We will get rid of some workqueues (I hope), I was saying that if do the trylock we
might have to add both sync and async, otherwise we just need a single sync one.

>> but that optimization is probably not worth the complexity of
>> maintaining both so we can just drop the trylock.
>>
>>>
>>> And how do you queue a deletion, do you delete the FDB from the pending
>>> and the main hash table, or do you just create a deletion command to be
>>> processed in deferred context?
>>>
>>
>> All commands which cannot take the mutex directly will be executed from a delayed
>> queue. We also need a delayed flush operation because we need to flush from STP code
>> and we can't sleep there due to the STP spinlock. The pending table can be considered
>> only if we decide to do a 2-stage lookup, it won't be used or consulted in any other
>> case, so user-space adds and deletes go only the main table.
>>
>>> And since you'd be operating on the hash table concurrently from the
>>> deferred work and from the fast path, doesn't this mean you'll need to
>>> use some sort of spin_lock_bh from the deferred work, which again would
>>> incur atomic context when you want to notify switchdev?

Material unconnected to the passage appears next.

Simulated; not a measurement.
{"step": "Al(C2H5)3F* → Al(C2H5)3* + F*", "face": "IrAl(110)", "about": "Part of a network of reactions for the thermal atomic layer deposition of IrAl on itself. The slab was cut from the crystal at rev-vdW-DF2's lattice (a = 3.006 Å), and is 6.5 Å thick, with its lowest 50% of atoms held and Al and Ir outermost. In rev-vdW-DF2 it had the lowest surface energy, by only 1 to 3%, of 8 endings of 5 low-index faces that aren't polar, each in its smallest cell, at chemical potentials midway between those of the film's equilibria with its two neighbouring solids. In rev-vdW-DF2's tests of this slab with Cl, CO and an adatom, a finer k-mesh than the energies' moved an energy of adsorption by up to 0.04 eV (2.2%), a wider cell (where the site was the same) by 0.02 eV (1.0%), and more held layers by 0.08 eV (4.1%), where the percentages are of those energies' mean size.", "method": "Plane-wave PAW DFT in our DFT code. rev-vdW-DF2 made the structures and vibrations, from starts that learned potentials proposed, and r²SCAN+rVV10, optB88-vdW and RPBE are single points on those structures. optB88-vdW is close kin to rev-vdW-DF2, so their agreement shows little, and RPBE has no dispersion, so it binds large fragments too weakly. A star marks what is adsorbed. Each fragment is alone in its cell on a clean face, where a film that grows is crowded and rough. Energies are electronic, with no zero-point energy unless they say so. The slab is Al32Ir32, with its lowest 32 atoms held, in a cell of 1.02 nm² by 25 Å, with a dipole correction. Its k-mesh is 2×2 shifted for structures and 3×3 for energies, which are extrapolated from a Gaussian smearing of 0.2 eV. Each energy had a search for lower electronic states. rev-vdW-DF2's also tested for a magnet, and the other methods have spin only where it found one. Reactants and products are each at their lowest found, and apart, from runs that aren't among those timed here. For a metal complex that any cycle doses, a whole silane, H2, O2, O3 and N2O, that is only among the forms in which it lands from the gas. Atoms count as bonded within 1.22 times the sum of their covalent radii plus 0.1 Å, and hollows of different stacking aren't told apart.", "search": "The learned potential PET-MAD began 18 scans and 40 guesses with the bonds half made, and refined the lowest, which it also tried at 24 other places. Another learned potential climbed from 32 copies of the lowest tops. DFT tried 2 of the lowest paths, and a lower one may exist. Moves between sites and conformers are taken to be faster than the step. One calculator jumped between all these structures, which is the likely cause of any warning on its trajectory's energy.", "known_errors": ["Against 15 barriers of small molecules on Ru, Rh, Ir and NiAl, derived from measurements (three are those of functionals that match molecular beams, one of them RPBE), the mean absolute error was 0.41 eV (46% of the mean size) in rev-vdW-DF2, 0.50 (55%) in r²SCAN+rVV10, 0.35 (39%) in optB88-vdW and 0.16 (18%) in RPBE. On average rev-vdW-DF2 put the 7 from the gas 0.56 eV (77%) too low, the 5 splittings on the surface 0.29 eV (31%) too low and the 3 recombinations 0.28 eV (22%) too high. In rev-vdW-DF2, 29 differences between them of over 0.2 eV (0.87 on average) were 58% off, and 86% had the right sign. So rev-vdW-DF2 missed our pass mark (0.2 eV and 25%, with differences under 50% off and 85% right in sign). RPBE met it. Trends between faces are barely tested. No measured case had a halogen, a precursor or a large ligand, or was on Mo or a silicide.", "In all 26 whole reactions that were checked against tabulated enthalpies (of metal halides, carbonyls and RuO₄), all four methods put the way from the gaseous precursor to the film too far uphill, by a mean 1.6 to 1.9 eV a molecule (47% to 57% of the mean size). Their spread doesn't show this error, and how it's shared among the steps is unknown.", "A random 162 steps were searched again on PET-MAD alone, about three times as hard and from another seed. In rev-vdW-DF2 its top was over 0.1 eV lower (about 14% of a typical barrier) in 24, and that much higher in 11. Only 10 of the lower ones were converged saddles that lead to the products, and those were at most 0.5 eV lower.", "As a test of the program alone, VASP made r²SCAN+rVV10 single points on the same structures for 83 steps of smaller fragments without spin. Its barriers differed from our DFT code's by a mean 0.003 eV (0.5% of their mean size), and by at most 0.01."], "outcome": "The top is a saddle that was converged on DFT's forces, with a negative curvature along its mode. DFT relaxations from its two sides gave the structures before and after it.", "top_above_the_reactants_eV": {"rev-vdW-DF2": 1.44, "r²SCAN+rVV10": 1.49, "optB88-vdW": 1.49, "RPBE": 1.15, "range": "0.34 eV, 24% of their mean size (0.05 eV without RPBE)"}, "reaction_energy_eV": {"rev-vdW-DF2": 0.64, "r²SCAN+rVV10": 0.93, "optB88-vdW": 0.49, "RPBE": 0.18, "range": "0.75 eV, 134% of their mean size (0.44 eV without RPBE)", "signs": "agree"}, "rates": {"about": "By transition-state theory, at kT/h over the highest in free energy of the top and the two sides, with no tunnelling, diffusion or count of equivalent paths. Where two fragments meet, a constant is per site, and is to be multiplied by both coverages. The adsorbate's atoms vibrate harmonically on a rigid slab, with imaginary modes and those under 50 cm⁻¹ raised to that, which understates the entropy of what is loosely bound.", "°C": [200, 300, 400], "forward": {"rev-vdW-DF2_zero_point_change_to_the_top_eV": -0.04, "rev-vdW-DF2_prefactor_over_the_top_at_300_°C_per_s": "2.1e+13", "log10_rate_constant_per_s": {"rev-vdW-DF2": [-1.6, 1.0, 2.9], "r²SCAN+rVV10": [-2.2, 0.6, 2.5], "optB88-vdW": [-2.1, 0.6, 2.6], "RPBE": [1.5, 3.6, 5.1], "range": [3.7, 3.0, 2.6], "range_without_RPBE": [0.6, 0.4, 0.4]}}, "backward": {"rev-vdW-DF2_zero_point_change_to_the_top_eV": 0.02, "rev-vdW-DF2_prefactor_over_the_top_at_300_°C_per_s": "9.7e+10", "log10_rate_constant_per_s": {"rev-vdW-DF2": [2.2, 3.7, 4.8], "r²SCAN+rVV10": [4.8, 5.8, 6.6], "optB88-vdW": [0.2, 2.0, 3.3], "RPBE": [0.4, 2.2, 3.5], "range": [4.6, 3.8, 3.3], "range_without_RPBE": [4.6, 3.8, 3.3]}}}, "in_rev-vdW-DF2": {"apart": {"Al(C2H5)3F*": "Al to 2 Al and 2 Ir; C to 1 Al and 1 Ir; H to 1 Al; C to 1 Ir; F to 1 Al", "Al(C2H5)3*": "Al to 1 Al and 2 Ir; C to 1 Ir", "F*": "F to 1 Al"}, "along_the_path": {"before": {"eV_against_the_top_on_the_structures_mesh": -1.42, "parting_Al1–F23_Å": 1.88, "bonded": "Al to 2 Al and 2 Ir; C to 1 Ir (×2); F to 1 Al"}, "top": {"eV_against_the_top_on_the_structures_mesh": 0.0, "parting_Al1–F23_Å": 5.23, "bonded": "Al to 1 Al and 2 Ir; C to 1 Ir (×2); F to 1 Ir"}, "after": {"eV_against_the_top_on_the_structures_mesh": -0.99, "parting_Al1–F23_Å": 3.61, "bonded": "Al to 1 Al and 2 Ir; C to 1 Ir (×2); F to 1 Al"}}, "at_the_top": {"bonds_to_the_slab_Å": {"Al1–Ir(s)": [2.48, 2.5], "Al1–Al(s)": [2.68], "C2–Ir(s)": [2.27], "C9–Ir(s)": [2.28], "F23–Ir(s)": [2.07]}, "own_bonds_Å": {"Al1–C2": 2.3, "Al1–H3": 1.99, "C2–C5": 1.53, "Al1–C9": 2.3, "Al1–H10": 1.99, "C9–C12": 1.53, "Al1–C16": 1.97, "C16–C19": 1.54}, "bader_charge_e": 0.04, "bader_charges_e": {"Al1": 2.13, "C2": -0.32, "C5": 0.03, "C9": -0.33, "C12": 0.03, "C16": -0.66, "C19": 0.04, "F23": -0.67}, "work_function_eV": {"clean": 5.22, "with_it": 4.5}, "d_band_centre_of_the_bonded_atoms_when_clean_eV": -1.69, "largest_move_of_a_slab_atom_Å": 0.29, "wavenumbers_cm-1": "73i 50 67 76 97 110 114 156 162 162 182 191 224 229 234 249 269 284 288 354 395 403 405 592 612 651 661 910 922 929 941 948 954 986 1007 1008 1179 1181 1188 1205 1212 1222 1354 1356 1364 1397 1420 1423 1428 1431 1447 1453 1461 1470 2644 2680 2862 2869 2905 2906 2922 2927 2954 2964 2964 2981 2993 3004 3005", "structure_Å": "Al1 0.00 0.00 1.92; C2 -0.14 -2.28 2.17; H3 0.50 -1.67 2.87; H4 0.56 -3.14 2.10; C5 -1.39 -2.70 2.94; H6 -1.90 -3.52 2.41; H7 -1.13 -3.05 3.95; H8 -2.12 -1.89 3.03; C9 2.18 0.69 2.12; H10 1.77 -0.10 2.82; H11 3.19 0.23 2.03; C12 2.28 1.98 2.94; H13 1.29 2.45 3.10; H14 2.89 2.72 2.40; H15 2.74 1.79 3.92; C16 -0.93 0.70 3.51; H17 -0.94 1.80 3.41; H18 -1.99 0.40 3.42; C19 -0.38 0.29 4.88; H20 -0.39 -0.80 5.03; H21 0.66 0.63 5.03; H22 -0.97 0.73 5.70; F23 4.97 -1.63 1.88; Al(s) -1.38 0.97 -0.17; Ir(s) -0.49 -1.57 0.04; Ir(s) 1.31 0.91 0.02; Ir(s) 4.74 -1.52 -0.17"}}, "doubts": [], "run_times": ["a search for a fragment's poses with the learned potential PET-MAD (87 atoms): 823 s on 16 vCPUs (Intel Xeon).", "a search for a step's saddles with the learned potential PET-MAD (87 atoms): 864 s on 16 vCPUs (AMD EPYC).", "rev-vdW-DF2 search for a saddle and its ends in our DFT code, with the learned potential PET-MAD choosing the steps (87 atoms): 1,672 s on 16 vCPUs (AMD EPYC).", "rev-vdW-DF2 relaxation of a slab in our DFT code (64 atoms): 18 s on 16 vCPUs (AMD EPYC).", "rev-vdW-DF2 single point on a slab in our DFT code, with a search for lower electronic states, 3 runs (64 to 87 atoms): 13 to 793 s each on 16 vCPUs (AMD EPYC, Intel Xeon).", "r²SCAN+rVV10 single point on a slab in our DFT code, with a search for lower electronic states, 2 runs (64 to 87 atoms): 79 to 106 s each on 16 vCPUs (AMD EPYC).", "optB88-vdW single point on a slab in our DFT code, with a search for lower electronic states, 2 runs (64 to 87 atoms): 30 to 38 s each on 16 vCPUs (AMD EPYC).", "RPBE single point on a slab in our DFT code, with a search for lower electronic states, 2 runs (64 to 87 atoms): 19 to 112 s each on 16 vCPUs (AMD EPYC, Intel Xeon).", "searches for saddles and their ends with a learned potential, and not DFT (87 atoms): 9 s on one shared H100.", "rev-vdW-DF2 force constants of an adsorbate by finite differences in our DFT code, 4 runs (87 atoms): 334 to 1,200 s each on 16 vCPUs (AMD EPYC, Intel Xeon)."]}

Because with the
>>> mutex_trylock described above, you'd gain exclusivity to the main hash
>>> table, but if you lose, what you need is exclusivity to the pending hash
>>> table. So the deferred context also needs to be atomic when it dequeues
>>> the pending FDB entries and notifies them. I just don't see what we're
>>> winning, how the rtnetlink functions will be any different for the better.
>>>
>>
>> The rbtree can be fully taken by the delayed action and swapped with a new one,
>> so no exclusivity needed for the notifications. It will take the spinlock, get
>> the whole tree and release the lock, same if it was a simple queue.
> 
> I'm quite unfamiliar with this technique, atomically swapping a queue
> pointer with a new empty one, and emptying that queue while unlocked.
> Do you have any reference implementation for this kind of technique?
> 

the delayed work would be doing something similar to:

spin_lock(delay_lock);
record tree root
rcu change tree root with empty
spin_unlock(delay_lock);

mutex_lock(br->hash_lock);
process recorded (old) tree and free items via rcu
mutex_unlock(br->hash_lock);

We have the same pattern with queues all around the kernel.

>> The spinlock for the rbtree for the delayed learning is necessary in all cases,
> 
> "in all cases" means "regardless of whether we try from the fast path to
> make fdb_create() insert directly into &br->fdb_hash_tbl, or if we
> insert into a temporary rbtree for pending entries"? I don't understand
> this: why would you take the rbtree spinlock if you've inserted into the
> main hash table already?
> 

No, it means that we need the spinlock to protect the delayed queue.

> I'm only concerned about spin locks we'd have to hold while calling
> fdb_notify().
> 

There won't be any spinlocks for fdb_notify(), we'll be doing all notifications from
sleepable context with the mutex held, that's the goal at least.

>> if we used the trylock fast learn then we could directly insert the entry if we win, but
>> again lets just always use delayed ops from atomic contexts as a start.
>>
>> All entries from atomic contexts will be added to an rbtree which will be processed
>> from a delayed work, it will be freed by RCU so lookups can be done if we decide to
>> do a 2-stage lookup for the fast Rx path to reduce the flooding case window that you
>> described above.
>>
>> We win having sleepable context for user-space calls and being able to do synchronous
>> calls to the drivers to wait for the errors.
> 
> I think I'd really have to see the code at this point, sorry.
> 

Sure, I'll prepare an RFC version this week.

Thanks for the comments.